Former chief construction adviser Paul Morrell on Carillion’s shortcomings.
When I spoke to Richard Howson, then newly appointed as Carillion’s CEO, to ask whether he intended to address its reputation as a bad payer, he professed not to recognise the firm I was talking about.
Whether it was ignorance or guile is for others for others to determine, but the reality is Carillion is not alone in having constructed its business model around the insane idea that the smaller players in the industry capitalise the larger ones.
“I don’t see any immediate signs of main contractors changing their business models – or of any serious consideration of a business model which focuses on value to the customer.”
At some stage, those who are not getting paid on time have to find the courage to start discriminating against those who do not pay and price differentially. Otherwise there is no reward for the good payers.
When it comes to clients, the last time I looked, central government was a very good payer but local government was not. In addition to talking sanctions against contractors, how about requiring timely payment by all public authorities involved in projects which have an element of central government funding?

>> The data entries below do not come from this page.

Formula & Space group & Case & Method & Result \\
\hline
tetragonal MoCo$_4$Al$_5$ intermetallic & P4/mmm & -2.4% biaxial strain in the (001) plane & r2SCAN & lattice parameter a 2.752 Å; unit-cell edge length c 15.70 Å; mass density 6.516 g cm⁻³; average nearest-neighbour interatomic distance 2.461 Å; minimum first-shell coordination distance d$_{min}$ of Co 2.423 Å; distance from Co to its farthest first-shell neighbor 2.433 Å \\
U2Ni3Al & P63/mmc & +1.6% uniaxial strain along [11-20] & PBEsol & lattice parameter a 5.144 Å; unit-cell edge length c 7.592 Å; mass density 12.83 g cm⁻³; average nearest-neighbour interatomic distance 2.505 Å; minimum first-shell coordination distance d$_{min}$ of U 2.627 Å; distance from U to its farthest first-shell neighbor 3.241 Å \\
triclinic InGaB$_2$As$_4$ & P1 & +1.5% biaxial strain in the (001) plane & r2SCAN & lattice parameter a 7.769 Å; unit-cell edge length b 7.769 Å; unit-cell edge length c 8.208 Å; mass density 5.388 g cm⁻³; average nearest-neighbour interatomic distance 2.256 Å; minimum first-shell coordination distance d$_{min}$ of In 2.542 Å \\
tetragonal gadolinium cobalt germanide GdCoGe$_3$ & I4mm & - & PBEsol & lattice parameter a 4.218 Å; unit-cell edge length c 9.700 Å; mass density 8.351 g cm⁻³; average nearest-neighbour interatomic distance 2.421 Å; shortest interatomic distance involving Co 2.231 Å \\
| compound | space group | system | measured | method | remark | ΔE_f [eV per atom] |
|---|---|---|---|---|---|---|
| tetragonal CsSnClI2 | P4/mmm | - | - | r²SCAN | - | -1.3 |
| cubic Ta2MoCo | Fm-3m | - | - | revPBE | doubtful: it includes the strain energy of another functional's geometry | -0.1 |
| tetragonal Mg4SiGe | P4/mmm | 1:1 superlattice | - | PET-MAD-S 1.6 (machine-learned potential) | - | -0.3 |
| In2Al2As2BiSb | Pmm2 | 2 + 2 superlattice | - | PET-OMAD-S (machine-learned potential) | - | -0.1 |
| Cs2AgAuO2 | C2/m | 1 + 1 superlattice | - | SevenNet-0 (machine-learned potential) | - | -0.8 |
| trigonal InGaSbBi | P3m1 | 3:3 superlattice | - | PET-MAD-S 1.6 (machine-learned potential) | - | -0.1 |
| Ag2CuAl | P4/mmm | - | - | GGA-PBEsol | doubtful: it includes the strain energy of another functional's geometry | -0.1 |
| Al2SbAs | Pmm2 | 3 + 3 superlattice | - | PET-MAD-S 1.6 (machine-learned potential) | - | -0.4 |
| rock-salt NaCl | Fm-3m | - | formation enthalpy -411.15 kJ/mol (298.15 K) | MACE-MPA-0 (machine-learned potential) | - | -1.9 |
| monoclinic Ta2ZrNbSi3Ge | Pm | 1:1 superlattice | - | r²SCAN | doubtful: it includes the strain energy of another functional's geometry | -0.3 |
| monoclinic W6ReMo | P2/m | 1:1 superlattice | - | PET-OMAD-S (machine-learned potential) | - | 0.0 |
| orthorhombic GaAl2PAs2 | Imm2 | - | - | PET-OMAD-S (machine-learned potential) | - | -0.4 |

DFT results

Zr(NMe2)4 adsorbed on Ge(100)-(2×1), with one H on each dimer atom (molecularly adsorbed at 0.78 per nm²) was studied in r2SCAN+rVV10 (remark: not checked against measurements), where its adsorption energy, negative when adsorption is favourable equals -0.71 eV.

Within rev-vdW-DF2//r2SCAN+rVV10, 1-methoxy-2-methyl-2-propanol adsorbed on hydroxylated α-Al2O3(0001), with 15.3 bridging OH per nm² (molecularly adsorbed at 0.73 per nm²) (remark: not checked against measurements) is found to have an adsorption energy, negative when adsorption is favourable of -0.96 eV.

Within r2SCAN+rVV10, an unsupported (111) nanosheet comprising 5 cationic layers of m-ZrO$_2$ (P21/c) (4 O adsorbed as peroxide per 49 Å² cell on each surface) (remark: not checked against measurements) is found to have an effective co-ordination number of cation layer 1, counting inwards from each face and averaging the two of 7.0, an effective co-ordination number of cation layer 2, counting inwards from each face and averaging the two of 6.6 and an effective co-ordination number of cation layer 3, counting inwards from each face and averaging the two of 6.7.

Within LAK + Boltzmann transport with a constant mean free path, Ga (Cmce) (r2SCAN structure, axes a < c < b) (remark: the same calculation in r2SCAN missed its lab check; so anisotropic that a polycrystal's value can lie far from the mean) is found to have an apparent charge-carrier density from the modulus of the mean Hall constant at 295 K of 4.01 ×10²² cm⁻³ and a Hall-effect mobility at 295 K per nm of carrier mean free path of 0.716 cm2/V·s.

Computed values

crystal; symmetry; theory; result
InVF3; Pm-3m; r2SCAN+rVV10; "electron DOS mass 0.98 m_0; minimum energy separation to the next conduction band for states near the CBM 1.26 eV; minimum directional electron effective mass 0.42 m_0; effective electron mass mn* in the direction of largest mass 0.42 m_0; energy separation between the CBM and the opposite-spin conduction band edge 0.00 eV; energy of the next band above the CBM at the same k-point, relative to the CBM 1.47 eV"
Ag2CdSnS4; I-4; r2SCAN+rVV10; "G-modulus 12 GPa; Young's modulus (Y) 34 GPa"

PBEsol gives CaPtAgGe2 (F222) (on the lattice of SrPtAgGe2) (remark: without LO-TO splitting) a top zone-centre optical mode of 219 1/cm.
HSE06+D3 gives Ti$_{3}$SeO$_{5}$ (P31m) (remark: without LO-TO splitting) a top zone-centre optical mode of 653 1/cm.
r2SCAN gives NaBiO$_{2}$ (C2/c) (remark: without LO-TO splitting) a top zone-centre optical mode of 494 1/cm.
r2SCAN gives Li$_{2}$CrO$_{2}$ (P$\bar{3}$m1) (remark: not the ground state; without LO-TO splitting) a top zone-centre optical mode of 732 1/cm.
r2SCAN+D4 gives wurtzite ZnSe (P6$_{3}$mc) ((10$\bar{1}$0) plane strained biaxially by -3%) (remark: without LO-TO splitting) a top zone-centre optical mode of 238 1/cm. Experiment gives unstrained ZnSe (zinc blende, F-43m) a highest zone-centre phonon of 205 cm⁻¹ (powder, 300 K, Raman scattering).
r2SCAN gives Rb$_{2}$TeCl$_{4}$I$_{2}$ (I4/m) (remark: without LO-TO splitting) a top zone-centre optical mode of 260 1/cm.
PET-MAD-S 1.6 (machine-learned potential) predicts that AlB$_{3}$As$_{4}$ (R3m) (at a pressure of 10 GPa) (remark: without LO-TO splitting) has a top zone-centre optical mode of 725 1/cm.
rVV10 predicts that ordered Sn$_{0.5}$Ge$_{0.5}$Se$_{2}$ (C2/m) ((100) plane strained biaxially by -0.75%) (remark: without LO-TO splitting) has a top zone-centre optical mode of 235 1/cm.
r2SCAN predicts that Sb$_{4}$Al$_{3}$PAs$_{6}$ (R3m) (remark: without LO-TO splitting) has a top zone-centre optical mode of 478 1/cm.
HSE06 gives PdNi$_{2}$Al (P4/mmm) (under uniaxial strain of -1.5% in the [001] direction, other dimensions fixed) (remark: without LO-TO splitting) a top zone-centre optical mode of 297 1/cm.
r2SCAN predicts that KNaMg2Si4O10F2 (C2/m) (-4.5% uniaxial strain along [100]) (remark: without LO-TO splitting) has a top zone-centre optical mode of 1158 1/cm.
r2SCAN+D3(BJ) gives TeS$_{2}$ (C2) (+6.75% [001]/[010] shear strain) (remark: doubtful: it relaxed to a cell whose proportions differ from the given one's by over 8%; without LO-TO splitting) a top zone-centre optical mode of 417 1/cm.
r2SCAN predicts that Ga2AlN3 (P3m1) (at 20 GPa) (remark: without LO-TO splitting) has a top zone-centre optical mode of 850 1/cm.
LDA predicts that Zr$_{2}$MoPd (Fm$\bar{3}$m) (remark: without LO-TO splitting) has a top zone-centre optical mode of 204 1/cm.
PBEsol gives Ni$_{2}$PdGe (P4/mmm) (remark: without LO-TO splitting) a top zone-centre optical mode of 275 1/cm.
MACE-MPA-0 (machine-learned potential) gives TaPt (Pmma) (-2% [001] uniaxial strain) (remark: without LO-TO splitting) a top zone-centre optical mode of 154 1/cm.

I don’t see any immediate signs of main contractors changing their business models – or of any serious consideration of a business model which focuses on value to the customer – but it could be one long-term consequence of BIM, where the benefits of a more productive environment are unlikely to be captured by tier one contractors but rather trade contractors (who already enjoy better margins).
The direct delivery model is not, however, suited to major players in an industry where demand is both diverse and volatile – forces that demand flexibility in skills and resources. I suspect that if we see a customer-focused model at all, it will come from new entrants.
However, the collapse of a major firm, even one as big as Carillion, doesn’t mean the business model for a whole sector is over.